Name	Type	Description
`num_beams`	`int`	Number of beams for beam search. 1 means no beam search. Optional. Default to 1.
`num_return_sequences`	`int`	The number of independently computed returned sequences for each element in the batch. Default to 1.
`max_length`	`int`	The maximum number of tokens that can be generated.
`temperature`	`float`	The value used to module the next token probabilities. Must be strictly positive. Default to 1.0.
`top_k`	`int`	The number of highest probability vocabulary tokens to keep for top-k-filtering. Between 1 and infinity. Default to 50.
`top_p`	`float`	If set to float < 1, only the most probable tokens with probabilities that add up to top_p or higher are kept for generation. Default to 1.0.
`repetition_penalty`	`float`	The parameter for repetition penalty. Between 1.0 and infinity. 1.0 means no penalty. Default to 1.0.
`length_penalty`	`float`	Exponential penalty to the sequence length. Default to 1.0.
`no_repeat_ngram_size`	`int`	If set to int > 0, all ngrams of that size can only occur once. Default to 0.
`num_return_sequences`	`int`	The number of independently computed returned sequences for each element in the batch. Default to 1.
`do_sample`	`bool`	If set to False greedy decoding is used. Otherwise sampling is used. Defaults to True.
`early_stopping`	`bool`	Whether to stop the beam search when at least num_beams sentences are finished per batch or not. Default to False.
`use_cache`	`bool`	Whether or not the model should use the past last key/values attentions (if applicable to the model) to speed up decoding.

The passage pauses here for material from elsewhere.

{"formula": "α-cristobalite SiO2(101) with 4.9 Si-H per nm²", "case": "etch step (*O)3SiH + HF(g) → (*O)3SiF + H2(g) (HF replacing H), simulation box with 1.63 nm² in-plane area", "xc": "r2SCAN+rVV10", "remark": "charges from the smooth valence density", "partial charge (Bader) on the reacting silicon at the transition state [e]": 3.21, "partial charge (Bader) on the reacting fluorine at the transition state [e]": -0.78}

Default to True.
`decoder_start_token_id`	`int`	If an encoder-decoder model starts decoding with a different token than BOS, the id of that token. Default to None.
`pad_token_id`	`int`	The id of the padding token. Default to None.
`eos_token_id`	`int`	The id of the end of sequence token. Default to None.
`forced_bos_token_id`	`int`	The id of the token to force as the first generated token after the BOS token. Default to None.
`forced_eos_token_id`	`int`	The id of the token to force as the last generated token when max_length is reached. Default to None.
`remove_invalid_values`	`bool`	Whether or not to remove possible `nan` and `inf` outputs of the model to prevent the generation method to crash. Default to False.

Returns:

Name	Type	Description
`generated_text`	`str`	The generated text.